**EXERCISE PROMPT:**
A word-for-word copy of the whole listing is the required answer.

**DATA:**

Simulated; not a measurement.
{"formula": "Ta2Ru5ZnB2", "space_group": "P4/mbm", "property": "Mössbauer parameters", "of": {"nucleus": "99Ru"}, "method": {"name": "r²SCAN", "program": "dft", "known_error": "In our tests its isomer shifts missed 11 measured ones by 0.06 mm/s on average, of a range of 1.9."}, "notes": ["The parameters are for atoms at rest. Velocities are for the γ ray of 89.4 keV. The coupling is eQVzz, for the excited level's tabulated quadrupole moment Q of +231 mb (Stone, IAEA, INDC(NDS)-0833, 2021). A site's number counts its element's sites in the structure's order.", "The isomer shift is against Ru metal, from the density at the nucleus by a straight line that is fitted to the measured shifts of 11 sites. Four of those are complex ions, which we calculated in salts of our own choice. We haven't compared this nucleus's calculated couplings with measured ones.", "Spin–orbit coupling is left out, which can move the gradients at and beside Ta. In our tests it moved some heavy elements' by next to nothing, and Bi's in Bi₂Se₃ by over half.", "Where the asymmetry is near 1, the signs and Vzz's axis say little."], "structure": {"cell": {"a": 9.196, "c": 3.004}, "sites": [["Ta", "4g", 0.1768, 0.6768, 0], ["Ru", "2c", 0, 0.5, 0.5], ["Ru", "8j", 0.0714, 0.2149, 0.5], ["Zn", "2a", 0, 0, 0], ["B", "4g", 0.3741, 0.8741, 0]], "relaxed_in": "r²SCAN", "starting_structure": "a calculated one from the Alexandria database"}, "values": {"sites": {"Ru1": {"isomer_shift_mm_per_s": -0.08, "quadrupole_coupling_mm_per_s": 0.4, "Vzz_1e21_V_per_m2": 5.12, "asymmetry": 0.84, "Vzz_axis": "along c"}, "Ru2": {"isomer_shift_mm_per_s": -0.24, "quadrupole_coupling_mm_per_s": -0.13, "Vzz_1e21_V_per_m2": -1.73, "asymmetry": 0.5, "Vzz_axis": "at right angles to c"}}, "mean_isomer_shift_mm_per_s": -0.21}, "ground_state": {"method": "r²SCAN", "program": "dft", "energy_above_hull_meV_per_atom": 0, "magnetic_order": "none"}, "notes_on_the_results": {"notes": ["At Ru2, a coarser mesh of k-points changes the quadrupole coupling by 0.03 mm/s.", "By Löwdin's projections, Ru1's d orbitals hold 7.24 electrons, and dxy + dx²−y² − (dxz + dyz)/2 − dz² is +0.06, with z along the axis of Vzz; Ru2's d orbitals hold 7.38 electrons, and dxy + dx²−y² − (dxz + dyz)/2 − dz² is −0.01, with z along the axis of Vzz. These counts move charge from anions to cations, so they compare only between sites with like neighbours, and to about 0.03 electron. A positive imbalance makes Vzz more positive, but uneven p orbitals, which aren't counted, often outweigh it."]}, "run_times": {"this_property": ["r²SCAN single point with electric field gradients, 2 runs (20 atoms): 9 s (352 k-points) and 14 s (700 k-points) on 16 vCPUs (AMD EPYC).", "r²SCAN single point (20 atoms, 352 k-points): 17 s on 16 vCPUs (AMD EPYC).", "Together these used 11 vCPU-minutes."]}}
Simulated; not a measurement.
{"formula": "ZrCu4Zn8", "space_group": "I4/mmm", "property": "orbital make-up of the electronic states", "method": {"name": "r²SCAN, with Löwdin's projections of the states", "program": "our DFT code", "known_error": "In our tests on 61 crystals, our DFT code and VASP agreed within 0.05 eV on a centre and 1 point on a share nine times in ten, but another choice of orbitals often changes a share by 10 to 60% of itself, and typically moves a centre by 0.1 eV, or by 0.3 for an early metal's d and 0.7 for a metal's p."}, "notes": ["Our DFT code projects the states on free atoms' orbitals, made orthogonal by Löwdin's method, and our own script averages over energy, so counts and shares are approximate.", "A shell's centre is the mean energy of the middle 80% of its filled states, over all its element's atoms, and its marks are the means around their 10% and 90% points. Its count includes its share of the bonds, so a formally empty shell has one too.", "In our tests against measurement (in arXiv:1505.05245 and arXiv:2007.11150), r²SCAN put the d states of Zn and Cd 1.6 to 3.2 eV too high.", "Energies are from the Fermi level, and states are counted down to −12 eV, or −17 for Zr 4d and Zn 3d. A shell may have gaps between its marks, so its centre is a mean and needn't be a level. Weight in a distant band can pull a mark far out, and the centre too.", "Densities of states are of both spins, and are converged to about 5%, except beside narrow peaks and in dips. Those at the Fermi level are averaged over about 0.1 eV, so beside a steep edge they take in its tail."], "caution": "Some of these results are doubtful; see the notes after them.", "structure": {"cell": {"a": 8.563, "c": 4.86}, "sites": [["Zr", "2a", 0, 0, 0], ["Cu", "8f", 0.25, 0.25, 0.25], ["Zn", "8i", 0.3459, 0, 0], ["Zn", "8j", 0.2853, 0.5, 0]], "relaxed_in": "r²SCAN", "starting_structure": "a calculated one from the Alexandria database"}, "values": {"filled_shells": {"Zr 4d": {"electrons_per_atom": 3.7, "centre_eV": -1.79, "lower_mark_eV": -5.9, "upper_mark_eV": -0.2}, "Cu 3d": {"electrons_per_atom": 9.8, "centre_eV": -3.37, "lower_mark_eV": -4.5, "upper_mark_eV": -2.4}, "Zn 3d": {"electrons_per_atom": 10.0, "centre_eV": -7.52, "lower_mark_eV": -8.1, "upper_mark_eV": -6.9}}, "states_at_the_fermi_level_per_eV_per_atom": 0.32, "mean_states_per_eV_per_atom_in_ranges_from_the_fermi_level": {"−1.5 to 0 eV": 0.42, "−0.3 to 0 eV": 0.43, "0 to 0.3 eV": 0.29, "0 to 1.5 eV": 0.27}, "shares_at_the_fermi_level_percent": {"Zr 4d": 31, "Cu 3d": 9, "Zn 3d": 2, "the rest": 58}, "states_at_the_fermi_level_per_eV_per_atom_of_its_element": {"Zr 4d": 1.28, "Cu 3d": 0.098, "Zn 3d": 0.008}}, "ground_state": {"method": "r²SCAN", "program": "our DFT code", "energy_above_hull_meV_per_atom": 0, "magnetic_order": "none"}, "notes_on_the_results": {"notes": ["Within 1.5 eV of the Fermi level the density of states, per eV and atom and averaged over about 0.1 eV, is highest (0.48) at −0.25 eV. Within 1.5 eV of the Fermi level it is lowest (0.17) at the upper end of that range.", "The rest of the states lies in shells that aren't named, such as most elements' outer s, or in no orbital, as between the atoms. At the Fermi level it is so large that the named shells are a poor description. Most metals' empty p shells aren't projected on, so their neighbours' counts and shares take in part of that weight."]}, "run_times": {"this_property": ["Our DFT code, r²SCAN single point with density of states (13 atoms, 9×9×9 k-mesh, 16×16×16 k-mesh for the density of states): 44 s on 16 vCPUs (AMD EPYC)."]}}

**SOLUTION TO THIS PROBLEM:**
Simulated; not a measurement.
{"formula": "Ta2Ru5ZnB2", "space_group": "P4/mbm", "property": "Mössbauer parameters", "of": {"nucleus": "99Ru"}, "method": {"name": "r²SCAN", "program": "dft", "known_error": "In our tests its isomer shifts missed 11 measured ones by 0.06 mm/s on average, of a range of 1.9."}, "notes": ["The parameters are for atoms at rest. Velocities are for the γ ray of 89.4 keV. The coupling is eQVzz, for the excited level's tabulated quadrupole moment Q of +231 mb (Stone, IAEA, INDC(NDS)-0833, 2021). A site's number counts its element's sites in the structure's order.", "The isomer shift is against Ru metal, from the density at the nucleus by a straight line that is fitted to the measured shifts of 11 sites. Four of those are complex ions, which we calculated in salts of our own choice. We haven't compared this nucleus's calculated couplings with measured ones.", "Spin–orbit coupling is left out, which can move the gradients at and beside Ta. In our tests it moved some heavy elements' by next to nothing, and Bi's in Bi₂Se₃ by over half.", "Where the asymmetry is near 1, the signs and Vzz's axis say little."], "structure": {"cell": {"a": 9.196, "c": 3.004}, "sites": [["Ta", "4g", 0.1768, 0.6768, 0], ["Ru", "2c", 0, 0.5, 0.5], ["Ru", "8j", 0.0714, 0.2149, 0.5], ["Zn", "2a", 0, 0, 0], ["B", "4g", 0.3741, 0.8741, 0]], "relaxed_in": "r²SCAN", "starting_structure": "a calculated one from the Alexandria database"}, "values": {"sites": {"Ru1": {"isomer_shift_mm_per_s": -0.08, "quadrupole_coupling_mm_per_s": 0.4, "Vzz_1e21_V_per_m2": 5.12, "asymmetry": 0.84, "Vzz_axis": "along c"}, "Ru2": {"isomer_shift_mm_per_s": -0.24, "quadrupole_coupling_mm_per_s": -0.13, "Vzz_1e21_V_per_m2": -1.73, "asymmetry": 0.5, "Vzz_axis": "at right angles to c"}}, "mean_isomer_shift_mm_per_s": -0.21}, "ground_state": {"method": "r²SCAN", "program": "dft", "energy_above_hull_meV_per_atom": 0, "magnetic_order": "none"}, "notes_on_the_results": {"notes": ["At Ru2, a coarser mesh of k-points changes the quadrupole coupling by 0.03 mm/s.", "By Löwdin's projections, Ru1's d orbitals hold 7.24 electrons, and dxy + dx²−y² − (dxz + dyz)/2 − dz² is +0.06, with z along the axis of Vzz; Ru2's d orbitals hold 7.38 electrons, and dxy + dx²−y² − (dxz + dyz)/2 − dz² is −0.01, with z along the axis of Vzz. These counts move charge from anions to cations, so they compare only between sites with like neighbours, and to about 0.03 electron. A positive imbalance makes Vzz more positive, but uneven p orbitals, which aren't counted, often outweigh it."]}, "run_times": {"this_property": ["r²SCAN single point with electric field gradients, 2 runs (20 atoms): 9 s (352 k-points) and 14 s (700 k-points) on 16 vCPUs (AMD EPYC).", "r²SCAN single point (20 atoms, 352 k-points): 17 s on 16 vCPUs (AMD EPYC).", "Together these used 11 vCPU-minutes."]}}
Simulated; not a measurement.
{"formula": "ZrCu4Zn8", "space_group": "I4/mmm", "property": "orbital make-up of the electronic states", "method": {"name": "r²SCAN, with Löwdin's projections of the states", "program": "our DFT code", "known_error": "In our tests on 61 crystals, our DFT code and VASP agreed within 0.05 eV on a centre and 1 point on a share nine times in ten, but another choice of orbitals often changes a share by 10 to 60% of itself, and typically moves a centre by 0.1 eV, or by 0.3 for an early metal's d and 0.7 for a metal's p."}, "notes": ["Our DFT code projects the states on free atoms' orbitals, made orthogonal by Löwdin's method, and our own script averages over energy, so counts and shares are approximate.", "A shell's centre is the mean energy of the middle 80% of its filled states, over all its element's atoms, and its marks are the means around their 10% and 90% points. Its count includes its share of the bonds, so a formally empty shell has one too.", "In our tests against measurement (in arXiv:1505.05245 and arXiv:2007.11150), r²SCAN put the d states of Zn and Cd 1.6 to 3.2 eV too high.", "Energies are from the Fermi level, and states are counted down to −12 eV, or −17 for Zr 4d and Zn 3d. A shell may have gaps between its marks, so its centre is a mean and needn't be a level. Weight in a distant band can pull a mark far out, and the centre too.", "Densities of states are of both spins, and are converged to about 5%, except beside narrow peaks and in dips. Those at the Fermi level are averaged over about 0.1 eV, so beside a steep edge they take in its tail."], "caution": "Some of these results are doubtful; see the notes after them.", "structure": {"cell": {"a": 8.563, "c": 4.86}, "sites": [["Zr", "2a", 0, 0, 0], ["Cu", "8f", 0.25, 0.25, 0.25], ["Zn", "8i", 0.3459, 0, 0], ["Zn", "8j", 0.2853, 0.5, 0]], "relaxed_in": "r²SCAN", "starting_structure": "a calculated one from the Alexandria database"}, "values": {"filled_shells": {"Zr 4d": {"electrons_per_atom": 3.7, "centre_eV": -1.79, "lower_mark_eV": -5.9, "upper_mark_eV": -0.2}, "Cu 3d": {"electrons_per_atom": 9.8, "centre_eV": -3.37, "lower_mark_eV": -4.5, "upper_mark_eV": -2.4}, "Zn 3d": {"electrons_per_atom": 10.0, "centre_eV": -7.52, "lower_mark_eV": -8.1, "upper_mark_eV": -6.9}}, "states_at_the_fermi_level_per_eV_per_atom": 0.32, "mean_states_per_eV_per_atom_in_ranges_from_the_fermi_level": {"−1.5 to 0 eV": 0.42, "−0.3 to 0 eV": 0.43, "0 to 0.3 eV": 0.29, "0 to 1.5 eV": 0.27}, "shares_at_the_fermi_level_percent": {"Zr 4d": 31, "Cu 3d": 9, "Zn 3d": 2, "the rest": 58}, "states_at_the_fermi_level_per_eV_per_atom_of_its_element": {"Zr 4d": 1.28, "Cu 3d": 0.098, "Zn 3d": 0.008}}, "ground_state": {"method": "r²SCAN", "program": "our DFT code", "energy_above_hull_meV_per_atom": 0, "magnetic_order": "none"}, "notes_on_the_results": {"notes": ["Within 1.5 eV of the Fermi level the density of states, per eV and atom and averaged over about 0.1 eV, is highest (0.48) at −0.25 eV. Within 1.5 eV of the Fermi level it is lowest (0.17) at the upper end of that range.", "The rest of the states lies in shells that aren't named, such as most elements' outer s, or in no orbital, as between the atoms. At the Fermi level it is so large that the named shells are a poor description. Most metals' empty p shells aren't projected on, so their neighbours' counts and shares take in part of that weight."]}, "run_times": {"this_property": ["Our DFT code, r²SCAN single point with density of states (13 atoms, 9×9×9 k-mesh, 16×16×16 k-mesh for the density of states): 44 s on 16 vCPUs (AMD EPYC)."]}}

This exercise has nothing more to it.